> [What this task involves]
For the entries below, repeat exactly each line starting with the one that contains "Zn2Pt3V; P4/mmm; -;" and going on through the one that contains "GaAl2Cu6Mg3; C2/m; -;", and no others.

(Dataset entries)
:::::

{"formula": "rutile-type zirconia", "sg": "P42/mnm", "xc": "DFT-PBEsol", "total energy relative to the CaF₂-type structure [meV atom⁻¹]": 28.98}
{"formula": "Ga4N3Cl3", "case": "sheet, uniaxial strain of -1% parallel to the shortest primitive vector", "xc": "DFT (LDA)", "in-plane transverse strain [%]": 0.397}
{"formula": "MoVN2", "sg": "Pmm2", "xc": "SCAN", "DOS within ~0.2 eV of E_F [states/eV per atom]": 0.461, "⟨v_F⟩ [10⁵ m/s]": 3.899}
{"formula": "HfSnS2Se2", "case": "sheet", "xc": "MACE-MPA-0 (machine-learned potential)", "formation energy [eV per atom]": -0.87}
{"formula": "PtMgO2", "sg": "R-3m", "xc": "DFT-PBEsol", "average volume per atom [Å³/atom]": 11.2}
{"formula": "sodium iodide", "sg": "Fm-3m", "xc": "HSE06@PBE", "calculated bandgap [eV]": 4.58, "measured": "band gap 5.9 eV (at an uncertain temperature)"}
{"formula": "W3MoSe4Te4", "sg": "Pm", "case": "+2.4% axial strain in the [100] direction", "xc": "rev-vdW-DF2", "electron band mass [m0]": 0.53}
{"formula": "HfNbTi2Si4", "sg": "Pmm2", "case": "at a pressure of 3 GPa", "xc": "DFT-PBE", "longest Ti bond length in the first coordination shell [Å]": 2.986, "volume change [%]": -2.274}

:::::

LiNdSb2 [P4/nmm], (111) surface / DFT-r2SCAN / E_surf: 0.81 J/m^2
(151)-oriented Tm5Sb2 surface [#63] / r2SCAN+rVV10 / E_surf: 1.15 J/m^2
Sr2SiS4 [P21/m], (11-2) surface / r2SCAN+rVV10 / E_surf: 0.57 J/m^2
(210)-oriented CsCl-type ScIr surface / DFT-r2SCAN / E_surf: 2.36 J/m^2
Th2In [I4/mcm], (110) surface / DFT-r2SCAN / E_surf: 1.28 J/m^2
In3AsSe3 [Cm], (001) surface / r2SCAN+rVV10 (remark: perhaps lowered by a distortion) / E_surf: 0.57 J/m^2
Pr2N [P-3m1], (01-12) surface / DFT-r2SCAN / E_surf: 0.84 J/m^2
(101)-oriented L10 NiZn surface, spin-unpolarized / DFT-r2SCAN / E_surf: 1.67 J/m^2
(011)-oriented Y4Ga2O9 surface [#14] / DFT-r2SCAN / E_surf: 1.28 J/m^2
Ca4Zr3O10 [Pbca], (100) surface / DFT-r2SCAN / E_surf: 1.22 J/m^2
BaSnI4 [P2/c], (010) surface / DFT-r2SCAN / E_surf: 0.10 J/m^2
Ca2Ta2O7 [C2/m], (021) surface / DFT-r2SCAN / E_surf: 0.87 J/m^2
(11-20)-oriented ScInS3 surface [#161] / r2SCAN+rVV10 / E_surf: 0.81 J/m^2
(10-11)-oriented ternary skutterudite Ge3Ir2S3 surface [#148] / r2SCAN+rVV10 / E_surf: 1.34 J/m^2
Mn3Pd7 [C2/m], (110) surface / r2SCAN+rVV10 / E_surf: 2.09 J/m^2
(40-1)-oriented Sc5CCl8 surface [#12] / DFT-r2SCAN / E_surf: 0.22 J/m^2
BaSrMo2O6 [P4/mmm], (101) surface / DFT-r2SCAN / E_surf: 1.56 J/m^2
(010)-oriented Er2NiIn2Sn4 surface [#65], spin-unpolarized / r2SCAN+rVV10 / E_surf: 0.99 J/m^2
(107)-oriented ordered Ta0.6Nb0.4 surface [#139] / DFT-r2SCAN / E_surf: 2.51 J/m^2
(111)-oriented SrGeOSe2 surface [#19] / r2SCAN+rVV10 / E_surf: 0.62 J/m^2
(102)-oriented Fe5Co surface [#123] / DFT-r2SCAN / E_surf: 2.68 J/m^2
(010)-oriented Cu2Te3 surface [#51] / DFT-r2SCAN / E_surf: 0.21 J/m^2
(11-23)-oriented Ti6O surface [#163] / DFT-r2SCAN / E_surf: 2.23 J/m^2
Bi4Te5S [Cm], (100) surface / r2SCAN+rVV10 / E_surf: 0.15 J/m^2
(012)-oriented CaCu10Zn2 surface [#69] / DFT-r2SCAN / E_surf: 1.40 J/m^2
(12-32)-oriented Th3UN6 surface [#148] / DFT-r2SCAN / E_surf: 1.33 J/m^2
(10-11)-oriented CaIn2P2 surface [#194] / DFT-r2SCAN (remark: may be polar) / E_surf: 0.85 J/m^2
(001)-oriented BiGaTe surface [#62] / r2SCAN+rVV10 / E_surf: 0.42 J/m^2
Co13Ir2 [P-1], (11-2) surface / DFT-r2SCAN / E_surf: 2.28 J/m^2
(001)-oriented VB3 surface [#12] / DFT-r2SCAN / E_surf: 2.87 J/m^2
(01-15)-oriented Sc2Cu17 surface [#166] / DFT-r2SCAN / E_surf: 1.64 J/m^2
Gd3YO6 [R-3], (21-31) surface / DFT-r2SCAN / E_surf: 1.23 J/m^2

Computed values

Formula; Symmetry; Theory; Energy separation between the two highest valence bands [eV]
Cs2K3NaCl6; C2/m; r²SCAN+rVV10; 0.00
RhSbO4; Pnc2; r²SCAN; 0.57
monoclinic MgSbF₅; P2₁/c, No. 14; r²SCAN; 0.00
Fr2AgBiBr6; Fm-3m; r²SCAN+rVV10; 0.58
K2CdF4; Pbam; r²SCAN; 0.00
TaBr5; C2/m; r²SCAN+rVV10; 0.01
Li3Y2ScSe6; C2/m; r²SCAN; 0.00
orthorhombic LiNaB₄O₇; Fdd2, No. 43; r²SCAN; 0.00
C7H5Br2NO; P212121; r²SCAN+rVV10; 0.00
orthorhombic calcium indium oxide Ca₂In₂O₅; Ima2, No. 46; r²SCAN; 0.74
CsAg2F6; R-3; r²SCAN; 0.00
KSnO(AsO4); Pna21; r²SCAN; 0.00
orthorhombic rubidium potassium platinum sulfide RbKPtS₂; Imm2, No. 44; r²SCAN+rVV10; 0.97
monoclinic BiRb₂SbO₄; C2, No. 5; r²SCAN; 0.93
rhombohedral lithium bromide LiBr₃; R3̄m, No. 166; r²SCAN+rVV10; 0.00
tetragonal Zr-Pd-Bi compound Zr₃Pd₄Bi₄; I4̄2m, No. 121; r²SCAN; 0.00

:::::

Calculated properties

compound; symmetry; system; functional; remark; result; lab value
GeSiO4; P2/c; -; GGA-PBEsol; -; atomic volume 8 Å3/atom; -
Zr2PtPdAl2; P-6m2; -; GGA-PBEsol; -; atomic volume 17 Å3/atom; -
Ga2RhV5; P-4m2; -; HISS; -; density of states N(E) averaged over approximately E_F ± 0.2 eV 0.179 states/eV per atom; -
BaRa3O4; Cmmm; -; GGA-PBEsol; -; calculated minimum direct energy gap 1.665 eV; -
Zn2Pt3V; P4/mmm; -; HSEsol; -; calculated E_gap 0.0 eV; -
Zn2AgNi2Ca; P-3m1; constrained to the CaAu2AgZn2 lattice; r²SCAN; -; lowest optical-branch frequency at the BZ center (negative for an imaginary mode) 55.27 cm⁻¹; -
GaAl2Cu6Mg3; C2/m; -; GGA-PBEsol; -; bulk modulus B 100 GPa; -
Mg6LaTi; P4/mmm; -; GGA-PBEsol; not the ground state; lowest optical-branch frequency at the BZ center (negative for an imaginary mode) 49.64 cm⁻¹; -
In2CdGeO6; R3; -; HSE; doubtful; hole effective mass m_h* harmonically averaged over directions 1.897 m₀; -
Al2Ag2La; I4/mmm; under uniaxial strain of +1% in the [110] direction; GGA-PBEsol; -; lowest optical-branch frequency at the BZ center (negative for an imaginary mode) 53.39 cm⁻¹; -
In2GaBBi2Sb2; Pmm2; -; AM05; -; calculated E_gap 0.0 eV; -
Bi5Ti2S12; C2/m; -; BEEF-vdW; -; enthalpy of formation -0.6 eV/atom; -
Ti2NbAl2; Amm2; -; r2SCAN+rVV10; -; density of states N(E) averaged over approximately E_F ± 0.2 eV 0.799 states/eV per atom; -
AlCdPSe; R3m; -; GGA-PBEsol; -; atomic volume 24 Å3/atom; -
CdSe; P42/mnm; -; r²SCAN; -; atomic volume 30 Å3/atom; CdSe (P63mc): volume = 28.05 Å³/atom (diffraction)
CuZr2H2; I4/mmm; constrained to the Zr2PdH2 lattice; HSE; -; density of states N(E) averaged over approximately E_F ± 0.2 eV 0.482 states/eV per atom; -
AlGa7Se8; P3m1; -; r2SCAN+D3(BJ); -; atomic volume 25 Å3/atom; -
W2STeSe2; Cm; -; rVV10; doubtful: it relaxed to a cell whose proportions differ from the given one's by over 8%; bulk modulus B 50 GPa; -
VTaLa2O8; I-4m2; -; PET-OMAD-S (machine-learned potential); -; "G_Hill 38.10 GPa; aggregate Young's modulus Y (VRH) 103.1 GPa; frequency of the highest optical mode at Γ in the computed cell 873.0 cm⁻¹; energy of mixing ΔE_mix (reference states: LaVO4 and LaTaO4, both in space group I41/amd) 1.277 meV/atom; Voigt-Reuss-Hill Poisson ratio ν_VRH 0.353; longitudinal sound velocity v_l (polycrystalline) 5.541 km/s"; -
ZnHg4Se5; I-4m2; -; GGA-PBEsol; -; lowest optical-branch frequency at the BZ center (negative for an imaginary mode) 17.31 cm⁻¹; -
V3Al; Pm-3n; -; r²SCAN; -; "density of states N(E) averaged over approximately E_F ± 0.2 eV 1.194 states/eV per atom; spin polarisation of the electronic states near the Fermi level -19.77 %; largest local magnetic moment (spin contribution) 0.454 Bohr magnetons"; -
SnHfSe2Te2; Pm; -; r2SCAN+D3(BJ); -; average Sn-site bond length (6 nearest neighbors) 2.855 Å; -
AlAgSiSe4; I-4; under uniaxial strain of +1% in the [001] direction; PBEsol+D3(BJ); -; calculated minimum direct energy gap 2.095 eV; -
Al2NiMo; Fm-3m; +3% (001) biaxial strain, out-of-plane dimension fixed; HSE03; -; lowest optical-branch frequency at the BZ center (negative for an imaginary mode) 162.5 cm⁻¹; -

:::::

> [Finished exercise]
Zn2Pt3V; P4/mmm; -; HSEsol; -; calculated E_gap 0.0 eV; -
Zn2AgNi2Ca; P-3m1; constrained to the CaAu2AgZn2 lattice; r²SCAN; -; lowest optical-branch frequency at the BZ center (negative for an imaginary mode) 55.27 cm⁻¹; -
GaAl2Cu6Mg3; C2/m; -; GGA-PBEsol; -; bulk modulus B 100 GPa; -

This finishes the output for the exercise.